Specificity is required in arbitration demands

In Westcott Homes, LLC v. Chamness, __ Wn. App.__, 192 P.3d. 394 (September 15, 2008), the Court of Appeals addressed the issue of whether a series of emails satisfied the statutory requirements for initiating an arbitration. The Court of Appeals held that they did not.

The technical requirements of arbitration demands are governed by statute, RCW 7.04A.090. The statute provides that a party initiating an arbitration must give the notice in accordance with the parties’ agreement. If there is none, the notice must be sent via certified or registered mail, return receipt requested and obtained, or by service authorized for initiation of a lawsuit (i.e. via process server). The notice must describe the nature of the controversy and the remedies sought. In this case, the developer, Westcott Homes, LLC, sought to initiate an arbitration against homeowners, the Chamnesses. Westcott requested arbitration by email stating that “Westcott is going to want to proceed to arbitrate this dispute between it and the Chamnesses.” The email notice did not describe the nature of the controversy or the remedies sought by Westcott.
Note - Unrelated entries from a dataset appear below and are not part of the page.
Properties predicted by machine learning for known or invented materials (not simulated directly).

Calculations on the La3S4–β-Ga2O3(001) interface with ML-r2SCAN meta-GGA yield an interface energy of -0.63 J/m².
With ML-r2SCAN+rVV10, we obtain for bilayer GeF4 (remark: this method failed a lab check) a work of separation of 0.318 J/m².
Calculations on TbBi2O4F in #123 with ML-r2SCAN meta-GGA yield a static dielectric constant of 29.4.
Calculations on Ti3Sn3Os2O16 in #25 with ML-r2SCAN+rVV10 yield a hole mass of 2.75 m_e.
Calculations on a (101) slab of BaMo2N2 in #140 with ML-r2SCAN meta-GGA yield a work function of 2.63 eV.
Calculations on Ba2MgAu4Ga3 in #11 with ML-r2SCAN meta-GGA yield a shear modulus of 16.3 GPa.
With ML-r2SCAN meta-GGA, we obtain for a (01-15) slab of CaBi2PtO6 in #146 (from the bulk band edges) an ionization potential of 5.10 eV.
With ML-r2SCAN+D3, we obtain for amorphous GaAsTeSe (atomic ratio Ga:As:Te:Se = 9:67:6:18) (remark: a learned potential made the glass) an estimated gap without tail states of 1.33 eV.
A fitted model's guesses (not simulated directly).

crystal, functional, remark, result
"Nb₂O₅-HfO₂ glass (47.1 mol% Nb₂O₅, balance HfO₂)", ML-r2SCAN with HSE06's shift, a learned potential made the glass; this method failed a lab check, predicted Eg (Tauc) 4.26 eV
"AlGaAs (Al content 6.25%)/In₀.₃₇₅Ga₀.₆₂₅As₀.₈₁₂₅Sb₀.₁₈₇₅ heterostructure, coherently strained to (110)-oriented InP", ML-HSE06 with spin–orbit coupling, this method failed a lab check, conduction-band edge of the second layer above that of the first layer 0.01 eV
Estimates from a network trained on simulations for possibly hypothetical materials:

ML-r2SCAN run on ZrAg6SnAu10 (I4/mmm, tetragonal) finished: B0 = 127 GPa
ML-r2SCAN+U run on Sr2CoB6O12 (R-3, rhombohedral) finished: B0 = 80 GPa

C6H12CaO12Se2 (P-1); ML-r²SCAN+rVV10; shear modulus G 12.7 GPa
Hf1 O16 Ti1 U4 (C2/c); ML-r²SCAN+U; shear modulus G 55 GPa
O1 Zr6 (P-31m); ML-r2SCAN meta-GGA; shear modulus G 56 GPa
Ge2 Nd2 Pt1 (I4_1/amd); ML-DFT (PBEsol); shear modulus G 43.2 GPa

Mg2BrCl3 (R-3m), Se on Br's site / ML-r2SCAN+rVV10 with HSE06 band edges (remark: further charges may be stable) / transition level above valence band (0/-1): 2.59 eV
junction between Ga0.75In0.25N and In0.25Al0.625Ga0.125N, coherently strained to (10−10)-oriented ZnO / ML-HSE06 + SOC (remark: this method failed a lab check) / electron barrier from the first layer into the second: 0.59 eV
amorphous SiO2/HfO2 with an oxide layer of 50% Ca and 50% Ti / ML-r2SCAN meta-GGA (remark: a learned potential made the glass; this method failed a lab check; the HfO2 is largely crystalline) / threshold shift: -0.442 V
monoclinic K3USn2Te6 (C2/m) / ML-r2SCAN and r2SCAN+rVV10 / static dielectric constant: 26.6
orthorhombic Cu16GaB15S32 (Fdd2) / ML-HSE06 hybrid DFT / electronic permittivity: 6.59
CaMoO4(001) (I4_1/a) on top of As2Se3(010) (P2_1/c) / ML-r2SCAN+rVV10 with HSE06 band edges / valence offset (film less substrate): -2.69 eV
junction between In0.9375Ga0.0625As0.5625P0.4375 and Al0.9375In0.0625P, coherently strained to (001)-oriented Al0.75Ga0.25P / ML-HSE06 + SOC (remark: this method failed a lab check) / hole barrier from the first layer into the second: 1.24 eV
tetragonal SrWO4 (strontium tungstate) (I4_1/a) / ML-r2SCAN+U / formation energy: -2.86 eV/atom
monoclinic Ca2La3Mg3Zn2N10 (C2/m) / ML-HSE06 hybrid DFT / estimated band gap: 0.31 eV
Nb4N5/SiGe(110) contact / ML-r2SCAN meta-GGA / interface energy: 1.63 J/m²
orthorhombic BaCaFeSe3 (Cmcm), Sc_Fe / ML-r2SCAN with HSE06 band edges (remark: further charges may be stable) / transition level above valence band (+1/0): 1.36 eV
amorphous Si93Li7 oxide / ML-r2SCAN+rVV10 (remark: a learned potential made the glass) / formation energy: -2.96 eV/atom
Ni17O24 (P2/m) / ML-HSE06 hybrid DFT / electronic permittivity: 6.51
tetragonal HfPd3Ir4 (P-4) / ML-r2SCAN meta-GGA / formation energy: -0.30 eV/atom
(011)-oriented orthorhombic LuYMgS4 surface (Imma), from the bulk band edges / ML-r2SCAN meta-GGA / ionization energy: 5.10 eV
hexagonal AuZr4C3 (P6_3/mmc) / ML-r2SCAN meta-GGA / formation energy: -0.88 eV/atom
GdCr2SbO6 (Pc), (010) surface / ML-r2SCAN meta-GGA / ionization energy: 5.04 eV
monoclinic Y6Sn2AsPo3 (C2/m) / ML-r2SCAN meta-GGA / formation energy: -1.29 eV/atom
trigonal Sc4Ga2O9 (P-3c1) / ML-r2SCANh (remark: without LO-TO splitting) / highest zone-center phonon frequency: 709 cm-1
rhombohedral Ni3WO6 (R3) / ML-r2SCAN+U / bulk modulus: 185 GPa
(001)-oriented monoclinic Cs4Tl2Ti2S7 surface (P2_1/c) / ML-r2SCAN meta-GGA / ionization energy: 4.42 eV
orthorhombic Pt2ScSi (Cmcm) / ML-r2SCAN meta-GGA / bulk modulus: 184 GPa
rhombohedral CaSnPb2S4 (R32), neutral V_Sn, Sn-rich / ML-r2SCAN meta-GGA / formation energy: 0.91 eV
NiAl(110) on Si2N2O(010) (sinoite structure) / ML-r2SCAN+rVV10 with HSE06 band edges / electron barrier: 4.09 eV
Estimates, from a fitted model

ML-estimated bulk modulus [GPa]
Na₃MgGa₅H₂₀, 13
GdPd3B0.4048Si0.0352, 150
P₆HCS₁₆, 12
La₀.₇₄Y₀.₂₆TaO₂N, 170
CdFeAs, 80
Co(PO₂)₂, 56
Im3̄m Mo₃Sb₆.₄Te₀.₆, 110
NbMo₂, 250
NdSi1.5Zn0.5, 90
SeNbGe, 90
NaFeSi2Ge6, 75
Ni₄GeAs₃, 140
Ga₄Er₂O₉, 180
Ga13O2, 64
Sr₃Dy₄O₉, 120
In₀.₆₆Ga₁.₃₄O₃, 180
ZrCu₂, 120
Sr₂.₅₂Zn₀.₄₈CrN₃H₀.₂₂, 77
KLi₂P, 24
EuCo₃S₄, 73
Ni₄Sb₁₁.₃Sn₀.₇, 90
Li₂Ca₃Rh, 25
LaO₂, 150
AlBa₂FeO₆, 120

The Court of Appeals held that the email notice did not satisfy the statute, and dismissed Westcott’s claim because it did not timely initiate arbitration within the period specified in the parties’ agreement.

The lesson to attorneys and clients is that although arbitrations are a less formal procedure for dispute resolution, specificity and proper service is nonetheless required for arbitration demands. It is recommended that you consult an attorney before demanding arbitration.